Tuesday, September 30, 2008

moonlight resonance episode 28

Sa Yi has moved to another unit in the same block and as Tavia was getting the mail, she saw a postcard written to “Grandma Salina” (i.e Sa Yi) from her grandson who missed her, asking why he was abandoned etc. Confronting SaYi right away, SaYi took the postcard back and denied Kate having a son! When Moses and Kate returned, they declared that they were officially going out and Kate deliberately stirred up Tavia’s heart by acting ‘innocent’ because she couldn’t stand how fake Kate was. She confronted her about her having a son but no one believed her. SaYi and Kate denied it and said she had just sponsored the boy. Kate & Sa Yi also used the opportunity to make Tavia look bad, saying how she deliberately wanted something to accuse her because she was angry at her for ‘losing her passport’ and that she actually secretly had a crush on Moses! Tavia was so upset …

Tavia didn’t want to give up easily, and deliberately forges the identity of Kate’s child’s father, asking the orphanage for personal information. However, Susanna and Kate found out and deliberately forged a letter back to Tavia, setting up another trap for Tavia to fall into!! She made it seem like Tavia forged the letter from the orphanage etc to accuse Kate ><> Finally, Tavia wrote a letter back home..
HorMa, do you remember the last time I ran away from home? You said you were really angry, but at the same time really worried. You don’t have to worry about me, I’m fine. I can look after myself. Last night I walked back to the telephone booth. Last time I ran away form home I hid at that telephone booth.

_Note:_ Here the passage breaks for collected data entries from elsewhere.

Machine-learning estimates, not calculations

According to estimated HSE06, Br on Si's site next to Sn on Si's site in Si-I has a Fermi-level-dependent binding energy at the conduction band's bottom of 0.33 eV.

At the estimated HSE06 level, the Li_i defect and substitutional Mo on the Hf site side by side in monoclinic HfO2 (space group P21/c) shows a binding energy associated with Mo_Hf(+2) + Li_i(+1) → Mo_Hf–Li_i(+3) of -0.26 eV.

At the estimated HSE06 level, a complex of carbon on the nitrogen site and hafnium on the gallium site in wurtzite GaN shows a binding energy of the complex formed via C_N(0) + Hf_Ga(+1) → C_N–Hf_Ga(+1) of 0.03 eV.

According to estimated HSE06, Ga on In's site next to W on In's site in zinc-blende InP (remark: shallow levels aren't counted) has a ε(+2/+1) measured down from the conduction band edge of 0.65 eV.

According to ML-predicted HSE06, As on Ga's site next to Ge on In's site in InGaZnO4 (space group P2/m) (an ordered alloy) (remark: shallow levels aren't counted) has a E(+3/+1) − E_VBM of 2.42 eV.

According to surrogate HSE06, a complex of Na occupying one Al site and the Sc_Al substitutional defect at nearest-neighbour separation in wurtzite AlN (space group P63mc) (remark: shallow levels aren't counted) has a (-1/-2) level measured from the valence band maximum of 1.72 eV.

According to ML-estimated HSE06, a nearest-neighbor pair of a Cu atom at an interstitial site and a Si_Al substitution in α-Al2O3 has a defect-pair binding energy for Si_Al(-1) + Cu_i(-1) → Si_Al–Cu_i(-2) of 2.17 eV.

At the surrogate HSE06 level, a complex of interstitial vanadium and substitutional N on the As site in cubic gallium monoarsenide shows a pair binding energy ((N_As–vanadium_i)^{2+} formed from N_As^{0} + vanadium_i^{2+}, positive = bound) of 0.19 eV.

Back then I looked out from the booth and saw you all looking for me everywhere. Grandpa even cried. I’m only adopted, why do you all have to be so nice to me? I told myself I would never do anything to upset you anymore- But now I actually made a big mistake and hurt you so much. HorMa, I’m really scared. I don’t know what I can do to ask for your forgiveness. I’m writing this letter to everyone in hope to be honest and to admit all the mistakes I’ve done. I really hate Ga Mei; when I see her smiling I’d get really angry. I want to reveal her evil side in front of everyone. I made a lot of phone calls to the Orphanage because I want them to prove that GaMei really has a son, but at the end they still wouldn’t tell me. At the end, I ended up faking the boy’s father’s identity and wrote them a letter in hope they would send me information. I know doing his is really bad and illegal. Since I was small, you taught us to be honest. I feel very bad and guilty, I don’t know how to face you anymore. There’s actually one more thing I lied to you about. SaYi said I liked Ah Ka, I loudly yelled back at her that she was crazy…but I actually did fall in love with him. I don’t know when it started. I just know that facing problems with him, I’m really happy. I want him to succeed. That time when I found I could go Hawaii with him to work, I was so happy that i couldn’t fall asleep. But all because of GaMei’s appearance, everything is destroyed. HorMa, I’ve already been honest with you in everything. As for that fake letter, i really didn’t write it. I don’t know why there’s a letter like that. HorMa, can you forgive me once more? Really, just once more is enough.